Some of the money used for the down payment came from an account belonging to the mortgage broker’s brother and sister-in-law, the court documents said.

The mortgage broker himself — Bhupinder Dhaliwal — also kicked in almost $80,000 for the down payment, police determined.

Dhaliwal told The Sun he had no idea Wilson was a convicted drug trafficker until the RCMP visited him several months ago.

“The policeman told me and I was surprised. I was extremely surprised. I could not believe it,” he said. “He was very sweet to talk to and easily I could trust him.”

Dhaliwal said that before the 2011 house deal, he met Wilson and his wife, who he called Lani, once or twice through a mutual friend.

He said Wilson claimed to work in “securities” and to deal only in cash to avoid having to pay his ex-wife more money.

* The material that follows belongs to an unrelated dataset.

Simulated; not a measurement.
{"formula": "RaLaFeO4", "space_group": "I4mm", "property": "band gap", "method": {"name": "HSE06, without phonons or spin–orbit coupling, but for the values that name the coupling", "program": "dft", "known_error": "In our tests on 44 magnetic insulators of 3d metals, HSE06 missed the measured gap, mostly an edge of absorption, by 0.7 eV on average, and was usually too wide."}, "notes": ["Whether the gap is direct is judged in the zone of the magnetic cell, which is twice as large as the crystal's primitive cell and folds its bands.", "Excitations within a partly filled d shell can absorb light far below this gap.", "That is with the moments along c, and is only an estimate, since a magnet's band edges may be other states in the two methods.", "The remaining notes are on the crystal's structure and ground state.", "Nearly all the compounds of Ra from which the hull is built are copies of like elements' compounds, so a missing competing phase is likelier than usual.", "r²SCAN+U can choose the wrong magnetic order, or give one to a crystal that really has none."], "values": {"band_gap_eV": 3.58, "gap_type": "indirect, but nearly direct", "least_direct_gap_eV": 3.59, "band_gap_with_spin_orbit_eV": 3.55, "sizes_of_the_largest_moments_within_atomic_spheres_μB": {"Fe": 3.84, "O": 0.19}}, "structure": {"cell": {"a": 3.935, "c": 14.015}, "sites": [["Ra", "2a", 0, 0, 0], ["La", "2a", 0, 0, 0.2852], ["Fe", "2a", 0, 0, 0.6674], ["O", "2a", 0, 0, 0.4442], ["O", "2a", 0, 0, 0.8047], ["O", "4b", 0, 0.5, 0.1583]], "relaxed_in": "r²SCAN+U (U = 2.5 eV on Fe)", "starting_structure": "a guess, made by putting other elements into another crystal's structure, with its cell estimated from like compounds, by learned potentials and a fit to DFT's volumes"}, "ground_state": {"method": "r²SCAN+U", "program": "dft", "energy_above_hull_meV_per_atom": 46, "band_gap_eV": 2.59, "band_gap_with_spin_orbit_eV": 2.57, "magnetic_order": "antiferromagnetic"}, "notes_on_the_results": {"notes": ["The gap with spin–orbit coupling is HSE06's, less the 0.03 eV that the coupling takes from the gap in r²SCAN+U on this structure."]}, "run_times": {"this_property": ["HSE06 single point with band energies (14 atoms, 36 k-points, bands at 6 k-points, spin-polarised): 42 s on 32 vCPUs (Intel Xeon)."]}}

“That was the story they were giving,” he said. “He said he works with … cash so that his wife can’t take any more money away because she has taken close to $500,000, he was saying. He said he still has lots of money.”

Dhaliwal claimed he was struggling with credit card debts of more than $70,000, so asked Wilson for a loan to pay them off. He said the loan transaction was completed before Wilson and Koonpackdee came to him about the mortgage.

“They were saying they were the silent partners in this house, half and half, I think.”

But Wilson and Koonpackdee didn’t want their names on the house because of Wilson’s “rough divorce,” Dhaliwal said.

Dhaliwal said he agreed to broker a mortgage for Phommaviset, as long as he qualified on his own. 

“Just a few days before the closing, (Wilson and Koonpackdee) demanded the money back. And I said, ‘I don’t have it because you didn’t say you need the money this quick,’” Dhaliwal said.

He said Wilson told him Phommaviset had an emergency and “they had to close the deal.”

“Then he made me feel so guilty, saying … they are going to lose the house,” Dhaliwal said. “I had to take the money from all of my credit cards to the maximum limit.”

He said he also borrowed money from his brother and paid all of it into Phommaviset’s accounts at Wilson’s request.

Dhaliwal claimed he paid well beyond what he owed in order to help Wilson out because “all of their dreams were in this house.”

Wilson later came to him and repaid about $20,000 to Dhaliwal, all in cash, he said.

Asked if the transactions were appropriate business practice for a mortgage broker, Dhaliwal said, “No, it is not.”

“I am still shocked and ashamed and embarrassed. Now I see, it really bothers me. It’s not that he made a fool out of me. I was stupid enough to be made a fool of by a criminal.”